But beneath its rapid rise, TuSimple's dual presence in the U.S. and China created vulnerabilities. According to a Wall Street Journal report, February 2022, the company signed a national security agreement with the U.S. government after concerns emerged about its Chinese ties and potential for technology transfer.
The agreement, enforced by the Committee on Foreign Investment in the United States (CFIUS), required TuSimple to separate its U.S. operations and technology from China-based employees and partners, build firewalls, and prohibit the sharing of intellectual property.
Yet, just a week after signing, TuSimple transferred a trove of sensitive data, which included test results and technical blueprints—to Beijing-owned Foton, a major Chinese truck manufacturer.
"They want a lot of details," said TuSimple employee Xiaoling Han in a February 2022 chat.
"It is pretty time consuming."
Internal correspondence shows the data sharing continued up to the six-month compliance deadline.

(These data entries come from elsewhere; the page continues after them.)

First-principles data

Compound & Space group & Case & Theory & Remark & Result & observed \\
\hline
InPO₄·H₂O & P1̄, No. 2 & holes & r²SCAN + spin-orbit coupling & The holes are so heavy that they may hop rather than move in bands, which the calculation assumes & Seebeck coefficient at 900 K (doping 1e+18 per cm³) 835 μV/K; Seebeck coefficient at 900 K (doping 1e+19 per cm³) 637 μV/K; Seebeck coefficient at 900 K (doping 1e+20 per cm³) 439 μV/K; Seebeck coefficient at 900 K (doping 1e+21 per cm³) 241 μV/K & - \\
tetragonal KN₃ & I4/mcm, No. 140 & holes & r²SCAN + spin-orbit coupling & - & Seebeck coefficient at 300 K (doping 1e+18 per cm³) 616 μV/K; Seebeck coefficient at 300 K (doping 1e+19 per cm³) 418 μV/K; Seebeck coefficient at 300 K (doping 1e+20 per cm³) 229 μV/K; Seebeck coefficient at 300 K (doping 1e+21 per cm³) 90 μV/K & - \\
Ba₃O₉Sc₂W & P3̄m1, No. 164 & at T = 600 K & DFT (r2SCAN) & - & cubic forces at classical thermal displacements percent of harmonic 20; four phonon percent of heat carrying phonons scattering 15; tunnelling percent of conductivity 25 & - \\
MoS₆W₂ & P6̄m2, No. 187 & - & r²SCAN+rVV10 & - & nearest neighbours (Mo–S) 2.40 Å; nearest neighbours (W–S) 2.41 Å & - \\
O₁₄Ru₃Sr₆ & P3, No. 143 & - & PBEsol+U & - & electronic permittivity 5.44; ionic permittivity 8.02; refractive index 2.33; birefringence 0.141; reflectance below the gap 0.160; electronic polarisability 49.9 Å³ per formula unit & - \\
Al₄Ba & I4/mmm, No. 139 & - & DFT (r2SCAN) & - & electron phonon coupling lambda 0.31; three lowest branches share of lambda 31 %; superconducting temperature 0.00 K; superconducting temperature anisotropic 0.00 K; Sommerfeld coefficient with phonon enhancement 3.7 mJ/(K² mol of formula units); states of both spins at Fermi level 0.24 per eV per atom & - \\
ClO₄Rb & Pnma, No. 62 & - & DFT (r2SCAN) & - & electronic permittivity 2.17; ionic permittivity 3.24; refractive index 1.47; birefringence 0.004; reflectance below the gap 0.037; electronic polarisability 6.71 Å³ per formula unit & refractive index = 1.4701 (at 589 nm) \\
AsCrS₃ & Pnma, No. 62 & at T = 300 K & r²SCAN+rVV10 & - & frequency below which heat is carried in 100 nm grains (50%) 98 cm-1; frequency below which heat is carried in 100 nm grains (90%) 174 cm-1 & - \\
LaMgO₆SrTa & Pc, No. 7 & - & DFT (r2SCAN) & - & largest shear thickness coupling k2 0.3 %; largest clamped film e31f 0.29 C/m²; largest harvesting figure 0.4 GPa & - \\
CaZnGe2O6 & C2/c & - & DFT (r2SCAN) & - & rms displacement along one axis at 0 K (Ca) 0.048 Å; rms displacement along one axis at 0 K (Zn) 0.044 Å; rms displacement along one axis at 0 K (Ge) 0.036 Å; rms displacement along one axis at 0 K (O) 0.059 Å & - \\
Cu₂O₄S & Fddd, No. 70 & - & r²SCAN + spin-orbit coupling & - & undoped carriers of each sign (900 K) 2.1e+16 per cm³ & - \\
GePtS & Pca2₁, No. 29 & - & DFT (r2SCAN) & - & elastic constant (C44) 70.5 GPa; elastic constant (C55) 69.7 GPa; elastic constant (C66) 71.5 GPa & - \\
Rh₉Si₂Sn₃Y₃ & P6̄2m, No. 189 & - & r²SCAN + spin-orbit coupling & The undoped crystal's own electrons and holes change the coefficient by 10 μV/K or more up to 10²¹ per cm³ at 300 K, up to 10²¹ at 600 K and up to 10²¹ at 900 K, and the second set's often at heavier doping and lower temperature too. Those values, of which some even have their sign reversed, hang on the overlap, and on giving electrons and holes the same relaxation time. HSE06 gives these bands no gap & undoped Seebeck coefficient (a, 300 K) -10 μV/K; undoped Seebeck coefficient (a, 600 K) -17 μV/K; undoped Seebeck coefficient (a, 900 K) -12 μV/K; undoped Seebeck coefficient (c, 300 K) -6 μV/K; undoped Seebeck coefficient (c, 600 K) -9 μV/K; undoped Seebeck coefficient (c, 900 K) -12 μV/K & - \\
BiO₃Sc & Pnma, No. 62 & free carriers (electrons) & HSE06 + spin-orbit coupling & - & Seebeck coefficient at 300 K (doping 1e+18 per cm³) -629 μV/K; Seebeck coefficient at 300 K (doping 1e+19 per cm³) -433 μV/K; Seebeck coefficient at 300 K (doping 1e+20 per cm³) -253 μV/K; Seebeck coefficient at 300 K (doping 1e+21 per cm³) -106 μV/K & - \\
Cd3Te2Se & Cc & - & r²SCAN and r²SCAN+rVV10 & signs depend on the cell's orientation & electrons' part of the Pockels coefficient (r33) 5.05 pm/V; electrons' part of the Pockels coefficient (r21) 3.58 pm/V; electrons' part of the Pockels coefficient (r11) -3.52 pm/V; electrons' part of the Pockels coefficient (r62) 3.56 pm/V; electrons' part of the Pockels coefficient (r42) -2.51 pm/V; electrons' part of the Pockels coefficient (r23) -2.53 pm/V & - \\
F₂N₄Sr₅Ta & Amm2, No. 38 & - & DFT (r2SCAN) & has imaginary modes & most imaginary phonon frequency -61 cm-1 & - \\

WSJ reporter Heather Somerville noted thatTuSimple provided Chinese companies with what essentially constituted a complete autonomous driving system.

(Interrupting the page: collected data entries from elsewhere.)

Within r²SCAN+D3(BJ), In7FeSe8 (#156) (close dopant pair) is found to have a total spin magnetic moment of the cell of 8 μ_B and a largest local magnetic moment (spin contribution) of 3.494 μ_B.

A calcium atom occupying a palladium lattice site in L12 FePd3 (1/24 substitution) was studied in r²SCAN+rVV10 (remark: doubtful), where its total spin magnetic moment of the cell equals 34.55 μ_B.

A neutral aluminum vacancy (next to 4 As) in InAlPAs (#25) (cell size N_atoms = 32) was studied in PBEsol (remark: doubtful), where its total spin magnetic moment of the cell equals 0.924 μ_B.

A sulfur atom occupying a phosphorus lattice site (site 5 of 5) in Ba2P7I (#11) (1/28 substitution) was studied in PBEsol, where its total spin magnetic moment of the cell equals 1 μ_B and its largest local magnetic moment (spin contribution) equals 0.149 μ_B.

A bismuth atom occupying a tellurium lattice site (next to 3 Ba, 2 Ca and 1 Sr) in Ba2SrCaTe4 (#10) (1/16 substitution) was studied in vdW-DF-C09, where its total spin magnetic moment of the cell equals 0.998 μ_B and its largest local magnetic moment (spin contribution) equals 0.584 μ_B.

An iodine atom occupying a selenium lattice site (site 1 of 5) in Hf3ZrS3Se5 (#1) (1/10 substitution) was studied in B3LYP (remark: doubtful), where its total spin magnetic moment of the cell equals 0.496 μ_B and its largest local magnetic moment (spin contribution) equals 0.084 μ_B.

Pb substituting for Bi in LaBiAl2O6 (R3) (1 in 4) was studied in r2SCAN, where its total spin magnetic moment of the cell equals 1 μ_B and its largest local magnetic moment (spin contribution) equals 0.180 μ_B.

Within WC, a zirconium atom occupying a titanium lattice site (site 1 of 2) in Cu2Ti3O8 (#12) (1/6 substitution) (remark: not the ground state) is found to have a total spin magnetic moment of the cell of 0.003 μ_B and a largest local magnetic moment (spin contribution) of 0.001 μ_B.

Within r²SCAN+rVV10, F substituting for O in MoOCl4 (I4) (1 in 4) is found to have a total spin magnetic moment of the cell of 1 μ_B and a largest local magnetic moment (spin contribution) of 0.348 μ_B.

Within PBEsol, a neutral lithium vacancy in RbLiCrO4 (#159) (cell size N_atoms = 42) is found to have a total spin magnetic moment of the cell of 1 μ_B and a largest local magnetic moment (spin contribution) of 0.062 μ_B.

Co substituting for Cu in CuBS2 (I-42d) (1 in 8) was studied in DD-PBE0, where its total spin magnetic moment of the cell equals 2 μ_B and its largest local magnetic moment (spin contribution) equals 1.737 μ_B.

Within PBEsol, a selenium atom occupying a chlorine lattice site (site 1 of 2) in KNa2YCl6 (#146) (1/18 substitution) is found to have a total spin magnetic moment of the cell of 1 μ_B and a largest local magnetic moment (spin contribution) of 0.675 μ_B.

A niobium atom occupying an aluminum lattice site in zinc-blende AlSb (1/16 substitution) was studied in TASK, where its total spin magnetic moment of the cell equals 1.996 μ_B and its largest local magnetic moment (spin contribution) equals 1.672 μ_B.

A neutral zinc vacancy (site 4 of 6) in CdZn3S3Te (#156) (cell size N_atoms = 48) was studied in r2SCAN (remark: doubtful: the moment doesn't fit the electron count, so bands are partly filled on this k-mesh), where its total spin magnetic moment of the cell equals 0.749 μ_B and its largest local magnetic moment (spin contribution) equals 0.169 μ_B.

Within r²SCAN+rVV10, a neutral chlorine vacancy in Ba4As2ClI (#10) (cell size N_atoms = 32) is found to have a total spin magnetic moment of the cell of 1 μ_B and a largest local magnetic moment (spin contribution) of 0.019 μ_B.

A neutral yttrium vacancy (site 1 of 2) in NaY2AgSe4 (#10) (cell size N_atoms = 32) was studied in r²SCAN+rVV10 (remark: doubtful: the moment doesn't fit the electron count, so bands are partly filled on this k-mesh), where its total spin magnetic moment of the cell equals 0.813 μ_B and its largest local magnetic moment (spin contribution) equals 0.140 μ_B.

This included the source code that serves as the brain of an autonomous truck, in addition to various elements of the design, hardware, and integration of all these systems.

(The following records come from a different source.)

Within PBEsol, a (11-20)-oriented hexagonal YTlSSe surface (P63mc, No. 186) (film 4.0 angstroms in thickness) is found to have a theoretical Eg of 2.45 eV.
monoclinic K2CdSbH (P21/m, No. 11) was studied in LAK, where its theoretical Eg equals 1.24 eV.
Within HSE06, monoclinic CoTeI (P21/m, No. 11) is found to have a theoretical Eg of 1.02 eV.
tetragonal PuCu2Si2 (I4/mmm, No. 139) was studied in HSE12s (remark: not the ground state), where its theoretical Eg equals 0.00 eV.
a (100)-oriented orthorhombic Hf2Ga2Al surface (Fdd2, No. 43) (film 7.0 angstroms in thickness) was studied in HSE06, where its theoretical Eg equals 0.00 eV.
Within r2SCAN, monoclinic KNaZnO2 (C2/c, No. 15) is found to have a theoretical Eg of 2.39 eV.
Within TASK, Bi2STeI2 (Pm) is found to have a theoretical Eg of 2.22 eV.
a (001)-oriented monoclinic NiVO4 surface (C2/m, No. 12) (film 18.0 angstroms in thickness) was studied in PBEsol, where its theoretical Eg equals 0.00 eV.
The (110) surface of Na2Tl3Br5 (C2/m) (8.4 Å film) was studied in r2SCAN, where its theoretical Eg equals 3.49 eV.
monoclinic Ag2V2TiS6 (C2/m, No. 12) was studied in PBEsol+DMFT, where its theoretical Eg equals 0.00 eV.
Within HSE06, a (11-20)-oriented slab of CaPtAl2 (roughly 9 angstroms thick, using the ordered phase's crystallographic axes, outermost aluminum atoms replaced by magnesium) is found to have a theoretical Eg of 0.00 eV.
a (010)-oriented orthorhombic GaAl4PAs4 surface (Imm2, No. 44) (film 10.0 angstroms in thickness) was studied in HSEsol, where its theoretical Eg equals 1.49 eV.
Within r2SCAN, trigonal Ag5Cu4 (P-3m1, No. 164) is found to have a theoretical Eg of 0.00 eV.
Within HSE06, rhombohedral PbSnPo2 (R-3m, No. 166) is found to have a theoretical Eg of 0.25 eV.
Within HISS+SOC, Ba2NiPd3P8 (P-4m2) is found to have a theoretical Eg of 0.00 eV.
Within TASK, tetragonal MgCdZn2S4 (I-42m, No. 121) is found to have a theoretical Eg of 3.83 eV.
a (100)-oriented triclinic Pt4Cu5Ge surface (P-1, No. 2) (film 8.5 angstroms in thickness) was studied in PBEsol, where its theoretical Eg equals 0.00 eV.
Within PBEsol, rhombohedral Ca4As2BrI (R-3m, No. 166) (remark: doubtful: it relaxed to a cell whose proportions differ from the given one's by over 8%) is found to have a theoretical Eg of 1.33 eV.
Within HSE06, a (10-10)-oriented rhombohedral Cs3Rb2CuSb2 surface (R-3m, No. 166) (film 9.0 angstroms in thickness) (remark: doubtful: the gap is so narrow that the bands may be crossed or inverted) is found to have a theoretical Eg of 0.10 eV.
Within evGW0@r2SCAN, a (110)-oriented tetragonal In2PBi surface (I-42d, No. 122) (film 4.5 angstroms in thickness) is found to have a theoretical Eg of 2.72 eV.
tetragonal V5Ir4Pt (P4/mmm, No. 123) was studied in r2SCAN, where its theoretical Eg equals 0.00 eV.
a (100)-oriented tetragonal LaPdZnGe2 surface (I-4m2, No. 119) (film 4.2 angstroms in thickness) was studied in r2SCAN+SOC, where its theoretical Eg equals 0.00 eV.
Within HSEsol, a (110)-oriented orthorhombic Ca3PbH2 surface (Cmcm, No. 63) (film 20.8 angstroms in thickness) is found to have a theoretical Eg of 0.44 eV.
a (001)-oriented orthorhombic Nb2B3 surface (Cmcm, No. 63) (film 7.8 angstroms in thickness) was studied in HSE06, where its theoretical Eg equals 0.00 eV.
Within HSE06, a (010)-oriented monoclinic Ta3TiC3Si surface (Cm, No. 8) (film 7.6 angstroms in thickness) is found to have a theoretical Eg of 0.00 eV.
Within HISS, a free-standing 2D crystal of rhombohedral Ti2PSe2 (R-3m, No. 166) (layer count 3) is found to have a theoretical Eg of 0.00 eV.
Within rev-vdW-DF2, hexagonal Ag3CuIn3 (P63/mmc, No. 194) is found to have a theoretical Eg of 0.00 eV.
a (11-20)-oriented rhombohedral CsCrTe2 surface (R-3m, No. 166) (film 6.2 angstroms in thickness) was studied in r2SCAN+rVV10, where its theoretical Eg equals 0.00 eV.
monoclinic Pb2Sn2Te3Se (Cm, No. 8) was studied in HSE06, where its theoretical Eg equals 0.73 eV.
Within PBEsol, a (11-20)-oriented rhombohedral CaHgI2 surface (R-3m, No. 166) (film 11.0 angstroms in thickness) is found to have a theoretical Eg of 2.79 eV.
Within PBEsol, orthorhombic Ni2Co5Ru3 (Amm2, No. 38) is found to have a theoretical Eg of 0.00 eV.
Within HISS, La3Ni3Ge2 (Cmcm) is found to have a theoretical Eg of 0.00 eV.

A CFIUS investigation later found that while the data sharing did not technically violate the agreement, TuSimple was fined $6 million for other infractions. The company did not admit fault, and co-founder Xiaodi Hou insisted that no information prohibited by the company's national security agreement "was ever shared with anyone."
The fallout was swift. TuSimple shut down U.S. operations, while being delisted from Nasdaq. These events prompted it to move investor funds to China.
The episode compelled the Trump administration to rethink its reliance on mitigation agreements for high-risk, foreign-connected firms. According to new directives, the White House will "cease the use of overly bureaucratic, complex, and open-ended 'mitigation' agreements" and instead block more China-backed deals outright.